I'm not sure how you got the impression that the argument was ever "credit cards lose money on rewards programs for rich customers". The linked atlantic article specifically says that it's not the case:

    “When you talk to rich people who pay off their balance, they think that credit-card companies are losing money on them, and they’re the ones subsidizing the people who carry a balance,” Klein explained. “It’s the exact opposite.”
Moreover the article is pretty specific on what they're against:

   In 2023, these swipe fees amounted to more than $224 billion, driving up retail prices by $1,700 a year for the average family. Everybody pays more for their goods; only fancy cardholders get juicy perks and cash returned to them.
In other words, they're not claiming that card companies/stores are losing money to "fancy cardholders", or that they're even making less money from them. They're decrying the fact that everyone pays the same markup on interchange, but only the rich get "juicy perks and cash returned to them". You might quibble on the use of the word "subsidize", but the article is pretty clear on what's happening, and it's unfair to dismiss it with a "this is false".

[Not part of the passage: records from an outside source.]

ML estimates for materials that may not exist (not simulated directly).

formula; space group; system; method; remark; result
Y₁₁MoF₃₆; P1; -; ML-r2SCAN meta-GGA; without LO-TO splitting; ω_max(Γ) 553 cm-1
S₀.₈₈Si₀.₀₆Ge₀.₀₆ glass; -; -; ML-r2SCAN+D3; a learned potential made the glass; estimated bandgap without tail states 2.54 eV
ZrNi₂P₂; P3̄m1; -; ML-r2SCAN meta-GGA; -; electron-phonon resistivity at 300 K 21.7 μΩ·cm
Sn₅Os₇O₂₂; P2₁3; for T = 300 K; ML-r2SCAN meta-GGA; -; lattice thermal conductivity without isotope scattering 2.02 W m-1 K-1
GaAs0.3125Sb0.6875/Al0.625Ga0.375As0.6875Sb0.3125 on InP(001); -; -; ML-HSE06 with spin–orbit coupling; this method failed a lab check; conduction band lineup (Al₀.₆₂₅Ga₀.₃₇₅As₀.₆₈₇₅Sb₀.₃₁₂₅ measured from GaAs₀.₃₁₂₅Sb₀.₆₈₇₅) 0.30 eV
Pm3̄m SrTiO₃(100)/Fm3̄m Au(111) stack; -; -; ML-r2SCAN+rVV10; this method failed a lab check; work of separation 0.91 J/m^2
ilmenite-type CaSnO₃; -; Li_{Ca}; ML-r2SCAN with HSE06 band edges; further charges may be stable; trap level Et − Ev (-1/0) 1.25 eV
Mg₀.₄₄Si₀.₃Al₀.₂₃Ti₀.₀₃O₁.₄₅ glass; -; -; ML-r2SCAN meta-GGA; a learned potential made the glass; formation energy per atom (ΔEf) -2.98 eV/atom
film of Pnma LaScO₃(100) on P4̄m2 InGaP₂(100) [zincblende (110)], coincidence cell 3; -; -; ML-r2SCAN+rVV10 with HSE06 band edges; -; valence band lineup (LaScO₃ measured from InGaP₂) -2.71 eV
Y₉Mo₃O₂; P3̄m1; -; ML-r2SCAN meta-GGA; -; bulk modulus K 77 GPa
AgGaSiTe₄(102) slab; I4̄; -; ML-r2SCAN+rVV10; -; ionization potential 5.35 eV
Hg₄Ti₃O₁₀(010) slab; Fmm2; -; ML-r2SCAN+rVV10; -; ionization potential 6.53 eV
CaMgAl₂Te₂S₃; F222; -; ML-r2SCAN+rVV10; -; bulk modulus K 38.7 GPa
silicon magnesium yttrium oxynitride glass (Si₀.₈₆Mg₀.₀₇Y₀.₀₇O₁.₇₅₆N₀.₀₉₂); -; -; ML-r2SCAN meta-GGA; a learned potential made the glass; formation energy per atom (ΔEf) -2.85 eV/atom
TiN deposited on 3C-SiC(001); -; -; ML-r2SCAN meta-GGA; -; areal energy density of the interface 2.02 J/m^2
a-Hf₀.₈Si₀.₂O₂/Si heterojunction; -; -; ML-r2SCAN with hybrid band edges; "a learned potential made the glass; this method failed a lab check"; conduction band lineup (Hf₀.₈Si₀.₂O₂ measured from Si) 1.68 eV
AuAl2N3; I-4m2; -; ML-r2SCAN meta-GGA; -; shear modulus μ 70 GPa
Ir₆NiPd₅; P4₂/nnm; -; ML-r2SCAN meta-GGA; -; bulk modulus K 270 GPa
fcc Zn; -; dilute In dopant; ML-r2SCAN meta-GGA; -; enthalpy of dissolution of the solute from its elemental form 0.52 eV
BaLaGaTiO₆; P2₁; -; ML-HSE06 hybrid DFT; -; high-frequency dielectric constant ε∞ 4.69
SmAl₃(BiO₃)₄; R32; -; ML-HSE06 hybrid DFT; -; high-frequency dielectric constant ε∞ 5.13
Cs₂GeCl₄; P2₁2₁2; -; ML-r2SCAN+rVV10; -; E_f -1.80 eV/atom
Pnma GeSe(001) on Cc Cu2SnS3(010); -; -; ML-r2SCAN+rVV10 with HSE06 band edges; -; valence band lineup (GeSe measured from Cu₂SnS₃) 0.06 eV
Mo₃Os deposited on AlSb(110); -; -; ML-r2SCAN with HSE06 band edges; this method failed a lab check; φBn 0.83 eV
V3PdNi4; Pmmm; -; ML-r2SCAN meta-GGA; -; estimated energy band gap 0.00 eV
Y₄Ge₅Si₂(001) slab; P2/m; -; ML-BEEF-vdW, on RPBE's structures; -; N adsorption energy (BEEF-vdW) -0.25 eV
film of Pm3̄m MgAu(110) on Fm3̄m CrN(100); -; -; ML-r2SCAN+rVV10 with HSE06 band edges; this method failed a lab check; φBn 0.51 eV
Cs₂Se(101) slab; P4₂/mnm; -; ML-r2SCAN meta-GGA; -; ionization potential 2.64 eV
Cs₄Al₃Cd₂Re₃Ge₁₁(001) slab; P4mm; -; ML-RPBE; -; E_ads(N) from RPBE 1.02 eV
Cs(NH₃)NH₂; Pnma; -; ML-r2SCAN meta-GGA; -; static dielectric constant κ 7.3
1L-WSSe (S side down)/Ta(100) interface; -; -; ML-r2SCAN+rVV10 with HSE06 band edges; this method failed a lab check; φBn 0.71 eV
C₁₆H₁₈(010) slab; C2/c; -; ML-r2SCAN meta-GGA; -; surface formation energy 0.03 J/m^2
# Estimates from a network trained on simulations (not simulated directly)

Au1 Mg1 Pt1 Sn1 [P4mm, no. 99] by ML-r2SCAN → resistivity–mean free path product along the best axis 10.4 ×10⁻¹⁶ Ω m²
Cu2 Ge4 In9 La9 Mn3 [P4/n, no. 85] by ML-r2SCAN → resistivity–mean free path product along the best axis 35.2 ×10⁻¹⁶ Ω m²
La2Sn3Ge [Imm2] by ML-r2SCAN → resistivity–mean free path product along the best axis 17.3 ×10⁻¹⁶ Ω m²
K3 Pt1 Rh2 [P21/c, no. 14] by ML-r2SCAN → resistivity–mean free path product along the best axis 18.6 ×10⁻¹⁶ Ω m²
As3 Ba1 Cu2 Ta1 [P2221, no. 17] by ML-r2SCAN → resistivity–mean free path product along the best axis 73 ×10⁻¹⁶ Ω m²
Mg1 Pd1 Zn3 [Cmcm, no. 63] by ML-r2SCAN → resistivity–mean free path product along the best axis 10.8 ×10⁻¹⁶ Ω m²
Ga2 Ni3 Y1 [P6/mmm, no. 191] by ML-r2SCAN → resistivity–mean free path product along the best axis 5.95 ×10⁻¹⁶ Ω m²
Ni4 Y5 Zn1 [P4/mmm, no. 123] by ML-r2SCAN → resistivity–mean free path product along the best axis 10.0 ×10⁻¹⁶ Ω m²
Ca1 La2 Te3 [Immm, no. 71] by ML-r²SCAN+rVV10 → resistivity–mean free path product along the best axis 18.9 ×10⁻¹⁶ Ω m²
Ge3 K1 Mn5 [Pmmn, no. 59] by ML-r2SCAN → resistivity–mean free path product along the best axis 23.1 ×10⁻¹⁶ Ω m²
Cu3 Pt12 Ta1 [P4/mmm, no. 123] by ML-r2SCAN → resistivity–mean free path product along the best axis 8.9 ×10⁻¹⁶ Ω m²
Ge15 La1 Mg4 [P4/mmm, no. 123] by ML-r2SCAN → resistivity–mean free path product along the best axis 12.6 ×10⁻¹⁶ Ω m²
Hf1 Sc3 Zn2 [P4/mmm, no. 123] by ML-r2SCAN → resistivity–mean free path product along the best axis 11.5 ×10⁻¹⁶ Ω m²
P1 Sn3 Te2 [I4/mmm, no. 139] by ML-r²SCAN+rVV10 → resistivity–mean free path product along the best axis 17.0 ×10⁻¹⁶ Ω m²
Al1 Ga1 Y1 [C2/m, no. 12] by ML-r2SCAN → resistivity–mean free path product along the best axis 15.1 ×10⁻¹⁶ Ω m²
Au3 Ce1 Pt2 [Imm2, no. 44] by ML-r2SCAN → resistivity–mean free path product along the best axis 32.9 ×10⁻¹⁶ Ω m²
PdCu5Au6 [Immm] by ML-r2SCAN → resistivity–mean free path product along the best axis 9.3 ×10⁻¹⁶ Ω m²
Cu1 Pt5 [P4/mmm, no. 123] by ML-r2SCAN → resistivity–mean free path product along the best axis 5.00 ×10⁻¹⁶ Ω m²
Li1 Zn4 [I4/m, no. 87] by ML-r2SCAN → resistivity–mean free path product along the best axis 8.7 ×10⁻¹⁶ Ω m²
La1 Ru2 Zn5 [Immm, no. 71] by ML-r2SCAN → resistivity–mean free path product along the best axis 12.3 ×10⁻¹⁶ Ω m²
Ba2 Ga10 Zn1 [I4/mmm, no. 139] by ML-r2SCAN → resistivity–mean free path product along the best axis 15.7 ×10⁻¹⁶ Ω m²
Au3 Ga6 Ru1 Sc5 Y2 [Pmm2, no. 25] by ML-r2SCAN → resistivity–mean free path product along the best axis 14.9 ×10⁻¹⁶ Ω m²
Bi3 Fe2 [R-3c, no. 167] by ML-r2SCAN → resistivity–mean free path product along the best axis 22.3 ×10⁻¹⁶ Ω m²
Al2 Ga2 Pt1 [I4/mmm, no. 139] by ML-r2SCAN → resistivity–mean free path product along the best axis 9.4 ×10⁻¹⁶ Ω m²
Ba1 Bi1 O6 Sr2 [C2/m, no. 12] by ML-r2SCAN → resistivity–mean free path product along the best axis 60.2 ×10⁻¹⁶ Ω m²
Rh5RuZn6 [Cmmm] by ML-r2SCAN → resistivity–mean free path product along the best axis 7.6 ×10⁻¹⁶ Ω m²
FeRh4Si2 [R-3m] by ML-r2SCAN → resistivity–mean free path product along the best axis 16.7 ×10⁻¹⁶ Ω m²
As1 Co2 La1 Sb1 [P4/nmm, no. 129] by ML-r2SCAN → resistivity–mean free path product along the best axis 14.8 ×10⁻¹⁶ Ω m²
Hf2 Pd4 Si4 Zr1 [Immm, no. 71] by ML-r2SCAN → resistivity–mean free path product along the best axis 49.7 ×10⁻¹⁶ Ω m²
Ga1 La1 Pd2 Sb1 [P4/nmm, no. 129] by ML-r2SCAN → resistivity–mean free path product along the best axis 12.7 ×10⁻¹⁶ Ω m²
Pt4 Si4 Sr1 Y1 [R32, no. 155] by ML-r2SCAN → resistivity–mean free path product along the best axis 17.1 ×10⁻¹⁶ Ω m²
Au4 In2 Ni1 Sc1 [R-3m, no. 166] by ML-r2SCAN → resistivity–mean free path product along the best axis 11.3 ×10⁻¹⁶ Ω m²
According to ML-r²SCAN, orthorhombic Au2Y2Se3O9 [No. 70] has a stiffness coefficient c66 of 25.2 GPa. At the ML-r²SCAN level, Y2Fe3IrSi4 [P-4m2] shows a stiffness coefficient c66 of 96.7 GPa. According to ML-r²SCAN, CoCu3 [C2/m] has a stiffness coefficient c66 of 85.8 GPa. According to ML-r²SCAN+rVV10, orthorhombic C4H10AuO2PSe2 [No. 45] has a stiffness coefficient c66 of 6.8 GPa.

Neural-network predictions for known or invented materials (not first-principles results)

HfAuPt2 [Amm2] / ML-DFT (r2SCAN) / average interband ε₂ between 800 and 2500 nm 16.5
W6Co6C [Fd-3m] / ML-DFT (r2SCAN) / average interband ε₂ between 800 and 2500 nm 63.3
Y8TlInAu8 [Pmm2] / ML-DFT (r2SCAN) / average interband ε₂ between 800 and 2500 nm 35.8
tetragonal SrCu₂Zn₄ [I4/mmm, #139] / ML-DFT (r2SCAN) / average interband ε₂ between 800 and 2500 nm 37.0
SCu5Au6 [Immm] / ML-DFT (r2SCAN) / average interband ε₂ between 800 and 2500 nm 45.9
orthorhombic Mg₄Zn₁₅In₅Au₂₄ [Amm2, #38] / ML-DFT (r2SCAN) / average interband ε₂ between 800 and 2500 nm 60.7
hexagonal Pd₁₂MgAl₃ [P6₃/mmc, #194] / ML-DFT (r2SCAN) / average interband ε₂ between 800 and 2500 nm 37.4
TiNb14Pt [Cmmm] / ML-DFT (r2SCAN) / average interband ε₂ between 800 and 2500 nm 55.5
Sr2ScPt4Zn3 [Fm-3m] / ML-DFT (r2SCAN) / average interband ε₂ between 800 and 2500 nm 34.1
hexagonal CaY₂F₆ [P6/mmm, #191] / ML-DFT (r2SCAN) / average interband ε₂ between 800 and 2500 nm 0.1
BaCuMg2Se4 [Cmcm] / ML-DFT (r2SCAN) / average interband ε₂ between 800 and 2500 nm 6.0
orthorhombic CaLaRhGa [Amm2, #38] / ML-DFT (r2SCAN) / average interband ε₂ between 800 and 2500 nm 37.1
Zr3Sc3VN4 [R3m] / ML-DFT (r2SCAN) / average interband ε₂ between 800 and 2500 nm 29.4
trigonal BaLaPt₂Sb₂ [P-3m1, #164] / ML-r2SCAN+rVV10 / average interband ε₂ between 800 and 2500 nm 18.5
rhombohedral Mn₃Co₂ [R-3m, #166] / ML-DFT (r2SCAN) / average interband ε₂ between 800 and 2500 nm 40.9
rhombohedral Au₂Ni₉H₆ [R-3c, #167] / ML-DFT (r2SCAN) / average interband ε₂ between 800 and 2500 nm 39.5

Machine-learning estimates for real and hypothetical materials (not first-principles results):

Crystal  Space group  System  Functional  Result
Y3Zr6Si6B4Rh3  R32, no. 155  -  ML-DFT-r2SCAN  second-order elastic constant C12 99 GPa
Mg3Ag2Ti4  C2/m, no. 12  -  ML-DFT-r2SCAN  L* value 82.3
Ti3AuZn2  P4/mmm, no. 123  -  ML-DFT-r2SCAN  absorptance averaged over the solar spectrum in the opaque limit 42.4 %
P42/mnm MgF2(110) on P63/mmc MoTe2(0001)  -  -  ML-r²SCAN+rVV10  interfacial dipole 0.07 eV
V11Au11Se16S16  P-1  -  ML-vdW-DF-cx  magnetic moment 0.001 μB/atom
Y3N  R-3, no. 148  -  ML-DFT-r2SCAN  average volume per atom 24.7 A^3/atom
Ba3HgSb2O6  P-3m1, no. 164  -  ML-r²SCAN+U  Young's modulus 54 GPa
BaLaBiNiO6  P1, no. 1  evaluated at temperature T = 300 K  ML-r²SCAN+U  mode-heat-capacity-weighted average anharmonic linewidth as a percentage of frequency 3.29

Estimates from a network trained on simulations for materials that may not exist (not first-principles results):

| crystal | symmetry | method | result |
|---|---|---|---|
| Sr₂AgGe₂Si | Fmmm | ML-r2SCAN | interband ε2 at 3 eV 13.4 |
| RbSbF6 | R-3 | ML-r2SCAN | c-axis hole effective mass 26.3 m0 |
| Nd₃Y₂Ru₂ | C2/m | ML-r2SCAN | interband ε2 at 1.25 eV 30.0 |
| Zn₈VBi₂ | C2/m | ML-r2SCAN | T_lum (film thickness 10 nm) 12.4 % |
Estimates from a network trained on simulations for real and hypothetical materials (not simulated directly):

At the ML-hybrid DFT (HSE06) level, Sc₃SbTe₂ (C2/m) shows a predicted band gap of 0.00 eV.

ML-r²SCAN predicts that CdSe(0001) with a Li overlayer has an interfacial energy γ of -4.04 J/m^2.

ML-DD-RSH-CAM gives In substituting for Dy in Dy$_2$O$_3$ (C2/m) (remark: further charges may be stable; 4f levels left out) an acceptor level (0/1−) above E$_{v}$ of 5.45 eV.

ML-r²SCAN predicts that Ga$_{2}$AsP(110) with a PdGe overlayer has an interfacial energy γ of 0.88 J/m^2.

ML-r²SCAN predicts that CrRu3As4 (Pm) has an elastic shear modulus of 84 GPa.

At the ML-DFT (PBEsol) level, Ta3Mn2Fe9Co3Sn3 (F-43m) shows an estimated band gap of 0.0 eV.

At the ML-DFT (r2SCAN) level, Co2PtZn4 (I4/mmm) shows an estimated band gap of 0.0 eV.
ML estimates (not first-principles results):

We ran ML-r²SCAN+rVV10 on amorphous Sb49Te19Se32 (remark: a learned potential made the glass) and found that its mass per unit volume is 5.6 g/cm³.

>I don't think rewards programs are a redistribution program; any such claim would imply taking a loss on a class of customers but keeping those customers anyway

Defining "redistribution" is non-trivial, especially for businesses with high fixed costs and low marginal costs. For instance, suppose we define "redistribution" to only mean when a customer brings in less revenue than his marginal costs. That sounds reasonable, but it leads to some absurd conclusions. The most extreme example of this would be F2P games, where the vast majority of income comes from a tiny segment of the player base, "whales". The rest either spend trivial amounts or nothing at all. Given the economics of online games (high fixed costs to develop, low marginal costs per player), using the strict definition of "redistribution" above would imply the whales are not subsidizing all the other players. But this description doesn't feel correct, or at least doesn't tell the whole story. If all the whales evaporated there's no way the game would stay afloat, so it's reasonable to argue that in some sense, the whales are paying for everyone else, even if no "subsidy" (in the strictest sense) is going on.